- Directions for this task -
Return exactly the lines of the records below, starting at the line that contains "ordered CdSe0.5Te0.5; P3m1;" and ending at the line that contains "Ga4Al4P3As4Sb; Pm; -;", with both of those lines kept.

(Stored items)
First-principles data

formula; symmetry; functional; V/N [A^3/atom]; experiment
perovskite NaVF3; -; r2SCAN+U; 12.2; -
rhombohedral Ca3Ta4O12F2; R-3m; hybrid DFT (HSE06); 13.5; -
tetragonal Bi2O2ICl; P4mm; r2SCAN+rVV10; 21.6; -
monoclinic KBr2Cl; C2/m; r2SCAN+rVV10; 33.9; -
orthorhombic KIO3 (potassium iodate); Pna21; r2SCAN+rVV10; 17.2; KIO3 (P1): volume 17.76 Å³/atom (diffraction)
epsilon-dititanium nitride; P42/mnm; r2SCAN+rVV10; 12.2; volume 12.37 Å³/atom (diffraction)
BaTlPbH; P3m1; r2SCAN+rVV10; 27.8; -
orthorhombic Os3O3Br4Cl2; Immm; optB86b-vdW; 20.2; -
Computed values

formula; symmetry; system; theory; remark; result
InZnIrZr; F-43m; uniaxial strain ∥ [110]: +2%; DFT (r2SCAN); -; "density 11.07 g/cm³; mean distance to the nearest neighbour 2.818 Å; shortest distance from In to its first shell of neighbours 2.818 Å; longest distance from In to its first shell of neighbours 2.838 Å; mean transverse strain -0.814 %"
BaO2; Cmcm; -; DFT-PBEsol; -; highest zone-centre vibration of the computed cell 892.0 cm⁻¹
ZnSrB2O5; C2; -; DD-PBE0; -; calculated smallest direct gap 7.798 eV
Pt3TeSSe4; P3m1; -; HSE06+D3(BJ); doubtful: it relaxed to a cell whose proportions differ from the given one's by over 8%; "elastic constant C33 64.43 GPa; elastic constant C44 62.41 GPa; Poisson's ratio (Hill average) 0.226"
AlAg2BS4; I-4; -0.75% isotropic strain within the (001) plane; MACE-MPA-0 (machine-learned potential); -; volume 19 Å³/atom
Li4Se3S; P3m1; -; HLE16; -; hole mass (harmonic mean over directions) 1.170 m_e
Ru2Nb; I4/mmm; -; PET-OMat-S (machine-learned potential); -; lowest optical phonon at the zone centre (negative if imaginary) 82.11 cm⁻¹
SnAlCuS4; I-4; -; MACE-MPA-0 (machine-learned potential); -; formation energy -0.6 eV/atom
Ti3VC2Ge2; P3m1; -; DFT-PBEsol; doubtful; electron-phonon coupling constant λ 0.438
Bi2Ti2ZrSc; I4mm; -; DFT (r2SCAN); -; lowest optical phonon at the zone centre (negative if imaginary) 71.33 cm⁻¹
GaAu2LuS4; I-4; -; hybrid DFT (HSE06); -; formation energy -0.8 eV/atom
Al4GaInPd4; C2/m; 9 GPa; HISS; -; calculated band gap 0.0 eV
AlTe; R-3m; -; MN12-SX; -; calculated smallest direct gap 2.523 eV
SnCdBeSiP4; I-4; -; TASK; -; hole mass (harmonic mean over directions) 0.279 m_e
Al2In3P4Sb; R3m; -; hybrid DFT (HSE06); -; calculated smallest direct gap 0.257 eV
C2BrNO; P-1; at 3 GPa; SevenNet-l3i5+D3(BJ) (machine-learned potential); -; lowest optical phonon at the zone centre (negative if imaginary) 40.06 cm⁻¹
SnIn2ZnAs4; I-42m; -; DFT (r2SCAN); -; lowest optical phonon at the zone centre (negative if imaginary) 58.98 cm⁻¹
ordered CdSe0.5Te0.5; P3m1; -; PET-MAD-S 1.6 (machine-learned potential); -; "mean lattice thermal conductivity at 300 K 3.150 W/(m K); lattice thermal conductivity across the c axis at 300 K 3.177 W/(m K); lattice thermal conductivity along the c axis at 300 K 3.095 W/(m K); mean lattice thermal conductivity at 300 K with a single isotope of each element 3.189 W/(m K)"
Ga4Al4P3As4Sb; Pm; -; DFT-PBEsol; -; electron effective mass 0.15 m_e
IrTa; Cmmm; at the lattice parameters of VIr; PBEsol+SOC; -; density of states within about 0.2 eV of the Fermi level 0.625 states/eV per atom
CsBaGaCl6; P312; -; r2SCAN+SOC; -; formation energy -2.0 eV/atom
Al2AgAsSe2; I-4m2; -; DFT (r2SCAN); without LO-TO splitting; highest zone-center phonon 405 cm-1
LaMnSi3; I4mm; -; PBEsol+DMFT; -; "largest lasting moment of a d shell in the paramagnet 0.516 μB; largest instantaneous moment of a d shell 1.992 μB; mass enhancement of the quasiparticles 1.387"
Mn4GaAl; Cmmm; -3.6% biaxial strain in the (001) plane; DFT (r2SCAN); -; "density of states within about 0.2 eV of the Fermi level 0.926 states/eV per atom; energy relative to the unstrained cell 47.45 meV/atom; mean in-plane stress, positive in tension -20.30 GPa"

- Exercise response -
ordered CdSe0.5Te0.5; P3m1; -; PET-MAD-S 1.6 (machine-learned potential); -; "mean lattice thermal conductivity at 300 K 3.150 W/(m K); lattice thermal conductivity across the c axis at 300 K 3.177 W/(m K); lattice thermal conductivity along the c axis at 300 K 3.095 W/(m K); mean lattice thermal conductivity at 300 K with a single isotope of each element 3.189 W/(m K)"
Ga4Al4P3As4Sb; Pm; -; DFT-PBEsol; -; electron effective mass 0.15 m_e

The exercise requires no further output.